That’s why it was very gratifying to see that the Chianti Classico Consorzio and the Italian government have given official recognition to subregions within the Chianti Classico zone.  I can appreciate the reluctance to do so; for many consumers, the confusion between or conflation of Chianti Classico and Chianti wine is real, and the latter has its own subzones to add to the mix.  But one would struggle to find a fine wine region with Chianti Classico’s size and history that hadn’t articulated the various regional differences within its borders in some manner.  Keen observers and the region’s own winegrowers have long been aware of these differences, but having them officially recognized makes it easier for newcomers in particular to explore the DOCG’s wines with confidence.

The Consorzio hasn’t rushed in, however.  For now, only Gran Selezione wines will be able to bear a Unità Geografiche Aggiuntive (UGA), as the new designations are called, on the label.  Eventually it’s expected that Riservas and Annata Chianti Classicos will be able to use the designations as well.  There are 11 UGAs.  In some areas there are subdivisions that are somewhat provisional; producers in those areas will have three years to decide which they would prefer to use.  

Last month the Consorzio presented a tasting of eleven wines at a venue in New York City, each representing one of the new UGAs.  The results were very convincing, with clear differences between the wines.  Italian journalist Alessandro Masnaghetti led the presentation for the most part, together with Consorzio Chairman Giovanni Manetti, who made a point that echoed much of my own thinking about red wine styles of late.  He pointed out that a couple of decades ago the differences between these sub-regions might not have shown themselves as convincingly as they do now; the so-called “international style” that was so dominant for a time – higher alcohol, more extracted, and heavily oaked – would have obscured them.  I think this is true in many other regions, and the fading of the international style really has allowed individual regions to show their own character, as well as subregions, as we see here, to do the same.

The wines listed below start in the northeastern quadrant of Chianti Classico and follow more-or-less clockwise.  The wines show a pattern that will be familiar to savvy fans of Brunello di Montalcino – another region ripe for official subdivisions, though one that has been able to establish a super-premium reputation nonetheless, in part thanks to the fact that it is just over one-third the size of Chianti Classico in total area.  But in both regions, higher elevation vineyards in the north and east generally yield elegant, more perfumed examples and then evolve to more powerful, darker-fruited wines in the south and west.

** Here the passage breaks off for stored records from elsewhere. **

DFT results

- W (110), bare, NH3 adsorbed on a full inhibitor layer of acetylacetone (enol) (bound by Hacac → C5H7O2* + ½ H2; 2.7 per nm²), 10 Pa gas pressure, 1.48 nm² cell: transition-state theory on r2SCAN+rVV10 (remark: this method missed its lab check on layers' densities and losses) log10 of the equilibrium site occupancy (fraction of sites) by the intact molecule at 250 °C, neglecting reactions -9.0
- T-phase (P4mm) PbTiO<sub>3</sub> (001) layer between two grounded Pt (001) contacts, 17 cation planes thick, ending in PbO, fcc Pt strained to fit the film, abrupt single-domain model: PBEsol on r2SCAN+rVV10 geometries (remark: the same calculation in r2SCAN+rVV10 missed its lab check; includes any change in the interface's bonding) change in electron barrier height on polarisation reversal (pointing away from the electrode minus towards it) 0.37 eV
- 3R-MoS<sub>2</sub>, Ru in an interstitial position (Ru<sub>i</sub>): HSE06 (remark: a lower state may be missing; a charge may not be stable; this method missed its lab check) minimum stable charge state -2 e
- a-SiO<sub>2</sub>, one N2 molecule: r2SCAN+rVV10 (remark: a learned potential made the glass) permeation energy barrier ΔE<sub>perm</sub> (top of the easiest pathway through the glass, with the free gas as zero), median value for 5 cells 0.79 eV, zero-point-corrected permeation barrier (maximum along the most favorable pathway through the glass, referenced to the isolated gas-phase species, median of 5 simulation cells) 0.84 eV, diffusion energy barrier ΔE<sub>diff</sub> (top of the easiest pathway through the glass, with the lowest-energy site as zero), median value for 5 cells 1.07 eV, ZPVE-corrected diffusion energy barrier (top of the easiest percolation path through the glass, lowest-energy site taken as zero, median over 5 cells) 1.10 eV
- CH<sub>3</sub>CCH<sub>2</sub> adsorbate on the Ni/Si-terminated NiSi(111) facet: r2SCAN+rVV10//rev-vdW-DF2 (remark: the same calculation in rev-vdW-DF2 missed its lab check) E<sub>form</sub> using CH<sub>4</sub> gas and H<sub>2</sub> gas as references 1.45 eV
- adsorbed SiFI₃ on Si-terminated C54-TiSi₂(111): rev-vdW-DF2 (remark: this method missed its lab check on binding energies) harmonic Gibbs free energy of adsorption at 10 Pa and 200 °C 0.68 eV, harmonic Gibbs free energy of adsorption at 10 Pa and 300 °C 0.95 eV, harmonic Gibbs free energy of adsorption at 10 Pa and 400 °C 1.21 eV
- cerium-doped Pca2_1 ZrO<sub>2</sub> (6.25% of cation sites) with the dopants filling neighbouring cation planes perpendicular to the polar c axis successively, variable-cell relaxation to zero stress, Zr<sub>30</sub>Ce<sub>2</sub>O<sub>64</sub> supercell: r2SCAN unit-cell parameter a 5.305 Å, b-axis lattice constant 5.100 Å, c lattice parameter 5.124 Å
- amorphous mixed oxide of indium, gallium and zinc in the atomic proportions 1:1:4, Zn atom (neighbours O at 1.90, 1.96 and 1.96 Å; H at 1.71 Å; nearest metal Zn at 2.69 Å; 1.71 Å from the defect) at interstitial H (charge 0; as H on metal; nearest metals Zn at 1.7 Å, In at 2.0 Å, Zn at 2.7 Å, In at 2.8 Å and Zn at 3.2 Å): LAK on r2SCAN geometries (remark: a learned potential made the glass; the structure isn't a minimum in HSE06; the isotropic part lacks core polarization; this form is never the stable one in HSE06) isotropic value of the ⁶⁷Zn hyperfine A tensor -42.7 MHz, ⁶⁷Zn hyperfine tensor eigenvalue closest to zero -35.2 MHz, principal ⁶⁷Zn HFCC (middle in magnitude) -37.4 MHz, ⁶⁷Zn hyperfine coupling A<sub>zz</sub> (largest-magnitude principal value) -55.5 MHz
- dangling bond on an N atom bonded to three Ga, near SiO<sub>2</sub>/polar-GaN interfaces, 1.0 Å into the GaN from interface 2, the N face, (000-1), of GaN against SiO2, total charge 0, reaction: among the atoms of N-H + H′2, a step that breaks H-H and forms N-H and Si-H: HSE06 (remark: one path at one site in one model; a more direct path may be much lower; not checked against measurements) forward activation energy 0.84 eV, reverse barrier 0.83 eV
- fcc Cu(111) / bcc Mo(110) junction, energetically preferred of 3 small samples, layers given bottom to top with 10 and 8 surface cells, strained no more than 0.9%, upper close-packed rows at 6° to the lower, approx. 25% of atoms randomly exchanged between the two atomic layers at the interface: r2SCAN + Landauer transport (remark: this method missed its lab check on sharp joins of pure metals; the mixing is imposed, and needn't be stable) specific resistance 1.05 fΩ m², average probability that an electron coming from the lower Cu is reflected 53.3 %, R̄ (incident from top Mo) 55.4 %, ballistic Landauer conductance per unit area 0.5189 ×10¹⁵ S/m²
- Mo (110), bare, reaction Mo(CO)6 → Mo(CO)5* + CO* at a full inhibitor layer of methanethiol (bound by MeSH → CH3S* + ½ H2; 7.8 per nm²), 10 Pa gas pressure, 1.54 nm² cell: transition-state theory on rev-vdW-DF2//r2SCAN+rVV10 (remark: not checked against measurements; from a constrained structure, not a true saddle; with estimated vibrations) Arrhenius activation energy E<sub>a</sub> with the adsorbed state as initial state, T = 250 °C 1.05 eV, base-10 logarithm of the unimolecular rate constant from the adsorbed state in s⁻¹ at 250 °C -1.2, base-10 logarithm of the reverse rate coefficient in s⁻¹ at 250 °C 9.8, log10 of the forward rate per site in s⁻¹ at 250 °C, ignoring the reverse reaction -10.9
- elementary step WO<sub>2</sub>F* + * → WOF* + O* on tetragonal WSi<sub>2</sub>(112) with Si termination: rev-vdW-DF2 (remark: the saddle has no imaginary mode on a rigid slab; the surface itself rearranges; the barrier may be too low, as DFT didn't follow the whole path) d<sub>TS</sub>(W-O), breaking bond 3.39 Å, net QTAIM charge on the adsorbate in the transition state -2.20 e, zero-point energy correction to the forward activation energy -0.02 eV
- gas-phase dissociative ionization e⁻ + FeCpH(CO) → FeCp(CO)⁺ + H + 2 e⁻: r2SCAN-D4//ωB97X-D3(BJ) (remark: not checked against measurements; a ground state's spin is unsure) thermochemical threshold at 0 K 9.80 eV
- non-crystalline Ga-Zn oxide of metal composition Ga:Zn = 2:1, O vacancy (charge +1; the missing O was bonded to 3 Ga; nearest metals Ga at 1.6 Å, Ga at 1.8 Å, Ga at 1.9 Å, Ga at 3.3 Å and Zn at 3.5 Å): HSE06 (remark: not checked against measurements; a learned potential made the glass; it may ionize in a larger cell) E<sub>q</sub> − ½(E_(q−1) + E_(q+1)) (> 0: charge state q never stable) 0.72 eV
- Si-Si bond scission (Si cluster model: Si(SiH<sub>3</sub>)(OH)<sub>2</sub>-SiH<sub>3</sub>, etchant: aqueous HO<sub>2</sub>⁻, O-O bond unbroken), microsolvated by 3 extra waters, 1 mol/L etchant, associative route: LC-ωPBE-D3(BJ)/SMD//B3LYP-D4 (remark: this method missed its lab check; the change with temperature is unreliable) log10 of the Eyring rate constant per bond (s⁻¹) at 80 °C and 1 M etchant 5.9
- gas-phase reaction Sc(acac)3 → Sc(acac)2 + acac, acac: acetylacetonato: r2SCAN-D4//PBE0-D3(BJ) (remark: not checked against measurements; the functionals disagree widely) bond-breaking enthalpy at 298 K 422.4 kJ/mol
- tetragonal CuAl<sub>2</sub> [No. 140], freestanding (110) thin film (t = 1.84 nm), 17 atomic planes, both surfaces truncated at the Al plane 1.35 Å above the next Al plane, ordered array of 4.9 H adatoms per nm² on the upper surface, current in the [001] direction at 300 K, site-projected within atomic spheres: r2SCAN fraction of the ballistic conductance carried by the adsorbed H atoms 0.3 %, fraction of the ballistic conductance carried by layer 1 from the top (Al) 3.9 %, fraction of the ballistic conductance carried by layer 2 from the top (Al) 2.3 %, fraction of the ballistic conductance carried by layer 3 from the top (Cu) 12.0 %, fraction of the ballistic conductance carried by layer 4 from the top (Al) 2.3 %, fraction of the ballistic conductance carried by layer 5 from the top (Al) 5.4 %
- H-terminated Si(001)-(2×1) with one Ga atom in the nearest equivalent surface site not bonded to the reaction site, reaction H* + H* → H2(g) (recombinative desorption) at the two atoms of one dimer (Si-H and Si-H), bare Ga (no H), cell area 2.36 nm²: RPBE//r2SCAN+rVV10 (remark: r2SCAN+rVV10 missed its lab check on barriers) activation energy barrier (E<sub>a</sub>) 2.52 eV, E<sub>b</sub>,rev referenced to the adsorbed products 0.72 eV
- B1 NbC, (111)-oriented single crystal, current in the (111) plane at 90° to [10-1], completely diffuse boundary scattering at the surfaces: r2SCAN + a Boltzmann size-effect model (remark: not checked against measurements; its bulk resistivity comes from a calculation that missed its lab check) line resistivity at 295 K (5 nm CD, aspect ratio 1) 38.9 μΩ-cm, line resistivity at 295 K (10 nm CD, aspect ratio 1) 31.2 μΩ-cm, line resistivity at 295 K (20 nm CD, aspect ratio 1) 27.7 μΩ-cm
- amorphous WO<sub>3</sub> with 4.1 OH/nm² (model of the native oxide on W), reaction O-H* + Ru(tmm)(CO)3 → O-Ru(CO)3(tmm·H)* (Ru(tmm)(CO)3 = tricarbonyl(trimethylenemethane)ruthenium) at a full inhibitor layer of acetic acid (bound by AcOH + OH* → C2H3O2* + H2O; 3.4 per nm²), less one molecule per cell,, surface cell area 1.46 nm²: r2SCAN+rVV10 (remark: not checked against measurements; from a constrained structure, not a true saddle; one patch of a glass that a learned potential made) transition-state level, with the zero of energy at the separated reactants 0.21 eV, transition-state energy relative to the adsorbed state 1.00 eV, transition-state energy difference between the inhibited and uninhibited surfaces (inhibited − uninhibited, each at its best site) -0.01 eV
- gas-phase ion-pair formation e⁻ + WF5(SMe) → WF5⁻ + SMe⁺ + e⁻: ωB97M-V//ωB97X-D3(BJ) (remark: not checked against measurements) thermochemical threshold at 0 K 8.98 eV
- the reaction CH3CH* → CH3C* + H* on N/Ti-terminated TiN(100): r2SCAN+rVV10//rev-vdW-DF2 (remark: not checked against measurements) reaction energy relative to isolated adsorbed species, without coadsorbate interactions 0.69 eV
- polar orthorhombic (Pca21) ZrO2 with Ta on 12.5% of the cation sites and compensating vacancies on 3.12% of the cation sites, stress-free, one quasi-random Zr27Ta4O64 cell: HSE06 (remark: not checked against measurements) unit-cell parameter a 5.256 Å, b-axis lattice constant 5.032 Å, c lattice parameter 5.068 Å
- gas-phase reaction MoCpMe(CO)3 → MoMe(CO)3 + Cp: a collision-limit estimate on ωB97M-V//PBE0-D3(BJ) (remark: not checked against measurements) upper bound on log10(k∞/s⁻¹) at 200 °C -24.8, upper bound on log10(k∞/s⁻¹) at 300 °C -16.7, upper bound on log10(k∞/s⁻¹) at 400 °C -11.1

Here are the wines, identified by UGA, and some tasting notes:

Greve:  Castello di Querceto Gran Selezione “La Corte” 2018.  An area with higher elevations and a mix of calcareous and sandstone soils.  Lamole and Montefioralle, below, are currently part of this subregion as we wait to see if producers in those areas will choose to use the Greve name, which has greater recognition with some winedrinkers, or their more specific UGAs.  The 2018 La Corte represents a shift in style for Castello di Querceto, which used to pursue a more powerful style, despite their terroir.  The wine is medium-bodied, with a mix of candied and fresh red fruit – cherry and currant especially.  There are subtle earthy tones and a slight graininess to the tannins as well as a long finish.

Lamole:  I Fabbri Gran Selezione 2018.  According to Masnaghetti, one of the most specific UGAs in terms of its soils, which are uniformly sandstone.  Lighter bodied and very long, the I Fabbri was very perfumed and elegant, with cherry juice notes and a light grippiness.  Very pretty.

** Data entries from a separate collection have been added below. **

oxygen vacancy in amorphous indium–zinc oxide (In:Zn atomic ratio 1:1), mean over samples, EF = E_CBM, vs. ½O2 by HSE06 hybrid DFT (remark: a learned potential made the glass; not checked against measurements) -> formation energy of the most stable site plus percolation barrier for migration, charge +2 2.77 eV
H interstitial in 1:4:1 (In:Ga:Zn) amorphous In-Ga-Zn oxide, model 2 (174 atoms/cell), Fermi level at EC, reservoir ½H2 by HSE06 (relaxed in HSE06) (remark: a learned potential made the glass; the activation energy is too high, to judge by measurements) -> formation energy of the most stable site plus percolation barrier for migration, charge +1 0.92 eV
oxygen vacancy in amorphous indium–gallium oxide (In:Ga atomic ratio 1:2), model 3 (180 atoms/cell), Fermi level at EC, reservoir ½O2 by HSE06 hybrid DFT (remark: a learned potential made the glass; not checked against measurements) -> formation energy of the most stable site plus percolation barrier for migration, charge +2 3.67 eV
oxygen vacancy in amorphous gallium–zinc oxide (Ga:Zn atomic ratio 1:1), model 5 (162 atoms/cell), Fermi level at EC, reservoir ½O2 by r2SCAN meta-GGA (remark: a learned potential made the glass; not checked against measurements; a lower path may be missing) -> formation energy of the most stable site plus percolation barrier for migration, charge +2 4.64 eV
O-vacancy defect in amorphous InGaZnO4, mean over samples, EF = E_CBM, vs. ½O2 by HSE06 hybrid DFT (remark: a learned potential made the glass; not checked against measurements) -> formation energy of the most stable site plus percolation barrier for migration, charge +2 3.53 eV
H interstitial in 5:1:3 (In:Ga:Zn) amorphous In-Ga-Zn oxide, model 4 (168 atoms/cell), Fermi level at EC, reservoir ½H2 by r2SCAN meta-GGA (remark: a learned potential made the glass; the activation energy is too high, to judge by measurements) -> formation energy of the most stable site plus percolation barrier for migration, charge +1 -0.09 eV
an O vacancy in amorphous In-Ga-Zn oxide (In:Ga:Zn = 1:1:2), 162-atom sample no. 2, Fermi level at the conduction band minimum, against ½O2 by DD-PBE0 (remark: a learned potential made the glass; not checked against measurements) -> formation energy of the most stable site plus percolation barrier for migration, charge +2 4.51 eV
oxygen vacancy in amorphous gallium–zinc oxide (Ga:Zn atomic ratio 2:1), model 3 (168 atoms/cell), Fermi level at EC, reservoir ½O2 by r2SCAN meta-GGA (remark: a learned potential made the glass; not checked against measurements) -> formation energy of the most stable site plus percolation barrier for migration, charge +2 4.60 eV
interstitial H in amorphous In-Ga oxide (In:Ga = 2:1), 180-atom sample no. 4, Fermi level at the conduction band minimum, against ½H2 by HSE06 hybrid DFT (remark: a learned potential made the glass; the activation energy is too high, to judge by measurements) -> formation energy of the most stable site plus percolation barrier for migration, charge +1 0.11 eV
H interstitial in amorphous In-Zn-O (In:Zn = 1:3), model 5 (153 atoms/cell), Fermi level at EC, reservoir ½H2 by HSE06 hybrid DFT (remark: a learned potential made the glass; the activation energy is too high, to judge by measurements; the highest saddle's energy is only estimated) -> formation energy of the most stable site plus percolation barrier for migration, charge +1 0.15 eV
interstitial H in amorphous In-Ga-Zn oxide (In:Ga:Zn = 1:3:6), mean over samples, Fermi level at the conduction band minimum, against ½H2 by HISS (remark: a learned potential made the glass; the activation energy is too high, to judge by measurements) -> formation energy of the most stable site plus percolation barrier for migration, charge +1 0.87 eV
a-Ga2O3 with interstitial H, model 6 (180 atoms/cell), Fermi level at EC, reservoir ½H2 by DD-PBE0 (remark: a learned potential made the glass; the activation energy is too high, to judge by measurements) -> formation energy of the most stable site plus percolation barrier for migration, charge +1 1.65 eV
H interstitial in 5:1:6 (In:Ga:Zn) amorphous In-Ga-Zn oxide, model 6 (162 atoms/cell), Fermi level at EC, reservoir ½H2 by HISS (remark: a learned potential made the glass; the activation energy is too high, to judge by measurements) -> formation energy of the most stable site plus percolation barrier for migration, charge +1 0.57 eV
H interstitial in 1:1:4 (In:Ga:Zn) amorphous In-Ga-Zn oxide, model 6 (156 atoms/cell), Fermi level at EC, reservoir ½H2 by DD-PBE0 (remark: a learned potential made the glass; the activation energy is too high, to judge by measurements) -> formation energy of the most stable site plus percolation barrier for migration, charge +1 0.63 eV
oxygen vacancy in amorphous indium–zinc oxide (In:Zn atomic ratio 2:1), model 7 (168 atoms/cell), Fermi level at EC, reservoir ½O2 by DD-PBE0 (remark: a learned potential made the glass; not checked against measurements; corrected for the glass's own relaxation) -> formation energy of the most stable site plus percolation barrier for migration, charge +2 3.15 eV
oxygen vacancy in 2:1:1 amorphous In-Ga-Zn oxide (In:Ga:Zn cation ratio), model 1 (171 atoms/cell), Fermi level at EC, reservoir ½O2 by HSE06 (relaxed in HSE06) (remark: a learned potential made the glass; not checked against measurements; corrected for the glass's own relaxation) -> formation energy of the most stable site plus percolation barrier for migration, charge +2 3.62 eV
H interstitial in 2:2:1 (In:Ga:Zn) amorphous In-Ga-Zn oxide, model 5 (168 atoms/cell), Fermi level at EC, reservoir ½H2 by HSE06 hybrid DFT (remark: a learned potential made the glass; the activation energy is too high, to judge by measurements) -> formation energy of the most stable site plus percolation barrier for migration, charge +1 0.13 eV
H interstitial in amorphous In-W-O (In:W = 14:1), model 1 (156 atoms/cell), Fermi level at EC, reservoir ½H2 by HSE06 hybrid DFT (remark: a learned potential made the glass; the activation energy is too high, to judge by measurements) -> formation energy of the most stable site plus percolation barrier for migration, charge +1 -0.04 eV
oxygen vacancy in 3:1:2 amorphous In-Ga-Zn oxide (In:Ga:Zn cation ratio), model 7 (168 atoms/cell), Fermi level at EC, reservoir ½O2 by HSE06 (relaxed in HSE06) (remark: a learned potential made the glass; not checked against measurements) -> formation energy of the most stable site plus percolation barrier for migration, charge +2 3.14 eV
an O vacancy in amorphous In-Zn oxide (In:Zn = 1:5), 150-atom sample no. 5, Fermi level at the conduction band minimum, against ½O2 by HSE06 hybrid DFT (remark: a learned potential made the glass; not checked against measurements; the highest saddle's energy is only estimated) -> formation energy of the most stable site plus percolation barrier for migration, charge +2 3.57 eV
an O vacancy in amorphous In-Ga-Zn oxide (In:Ga:Zn = 3:1:1), 168-atom sample no. 7, Fermi level at the conduction band minimum, against ½O2 by HSE06 hybrid DFT (remark: a learned potential made the glass; not checked against measurements; the highest saddle's energy is only estimated; corrected for the glass's own relaxation) -> formation energy of the most stable site plus percolation barrier for migration, charge +2 2.44 eV
oxygen vacancy in 2:1:2 amorphous In-Ga-Zn oxide (In:Ga:Zn cation ratio), model 6 (161 atoms/cell), Fermi level at EC, reservoir ½O2 by HSE06 hybrid DFT (remark: a learned potential made the glass; not checked against measurements; the highest saddle's energy is only estimated; corrected for the glass's own relaxation) -> formation energy of the most stable site plus percolation barrier for migration, charge +2 3.28 eV
H interstitial in amorphous In-Ga-O (In:Ga = 3:1), model 4 (180 atoms/cell), Fermi level at EC, reservoir ½H2 by HSE06 hybrid DFT (remark: a learned potential made the glass; the activation energy is too high, to judge by measurements) -> formation energy of the most stable site plus percolation barrier for migration, charge +1 -0.05 eV
oxygen vacancy in 1:3:2 amorphous In-Ga-Zn oxide (In:Ga:Zn cation ratio), model 1 (168 atoms/cell), Fermi level at EC, reservoir ½O2 by r2SCAN meta-GGA (remark: a learned potential made the glass; not checked against measurements; corrected for the glass's own relaxation) -> formation energy of the most stable site plus percolation barrier for migration, charge +2 4.01 eV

Panzano:  Le Cinciole Gran Selezione “Aluigi” 2016.  Directly east of Lamole, but at a lower elevation and once more a mix of limestone and sandstone soils.  Fuller and firmer, but still fresh.  The fruit is still red – plums, cherries – but with a slightly darker tone, and there are complementary floral notes.

Radda:  Castello di Volpaia Gran Selezione “Coltassala” 2016.  We’ve returned to higher elevations here, and are about in the middle of the Chianti Classico region as a whole; sandy soils predominate.  The Coltassala, accordingly, is a very classical and balanced example of Chianti Classico, with great depth and a mix of spice, earth, and fruit notes.  Quite structured, with serious but not drying tannins.

Gaiole:  Rocca di Montegrossi Gran Selezione “Vigneto San Marcellino” 2016.  The largest of the UGAs, generally showing Alberese soils with clay and limestone.  The Vigneto San Marcellino shows a bit more power, with black cherry, plum, and earthy notes, and chewy tannins.

Castelnuovo Berardenga:  Fèlsina Gran Selezione “Colonia” 2016.  This UGA is actually split between an eastern and western area, as a triangle of Gaiole extends down between them.  Producers in the western section can also use the name “Vagliagli,” as per the Dievole, below.  The “Colonia” is structured and firm, with great length, and complex, showing a mix of forest floor, earth, spice, and black cherry notes.

Vagliagli:  Dievole Gran Selezione “Vigna di Sessina” 2016.  Shows a mix of red and dark fruits – cherry, plum, and raspberry – on the nose, but somewhat earthier on the palate.  Medium-bodied and fairly grippy.

Castellina:  Castello di Fonterutoli Gran Selezione 2016.  Generous on the nose, with a mix of earth and black cherry fruit notes plus touches of bay leaf and anise.  Medium-bodied and softer in texture.

San Donato in Poggio:  Castello di Monsanto Gran Selezione “Vigna il Poggio” 2016.  This was the one wine where the winemaking obscured the message somewhat, but only, I think, because of the youth of the wine; there were some smoky, char notes, presumably from barrel aging, that I’m sure will integrate and fade over time.  When that happens, I expect the black raspberry and cherry notes will emerge more fully and enjoyably.  All the elements for a classic, structured Chianti Classico were there, but they were still waiting for their time to shine.

San Casciano:  Villa Le Corti Gran Selezione “Don Tommaso” 2016.  We’re now in the very northwest of Chianti Classico, with loamy soils rare elsewhere in the DOCG.  This was quite a full-bodied and powerful wine, with dak fruit notes of blackcurrant and black plum as well as supporting mineral touches.

Montefioralle:  Villa Calcinaia Gran Selezione “Vigna Bastignano” 2016.  Another tiny UGA, part of the larger Greve area, but before one ascends into the higher elevations of that UGA.  Shows some of the floral character and elegance seen in the two wines from that region (Greve and Lamole, above) but with less acid backbone, darker fruit, and a more pronounced earthy touch.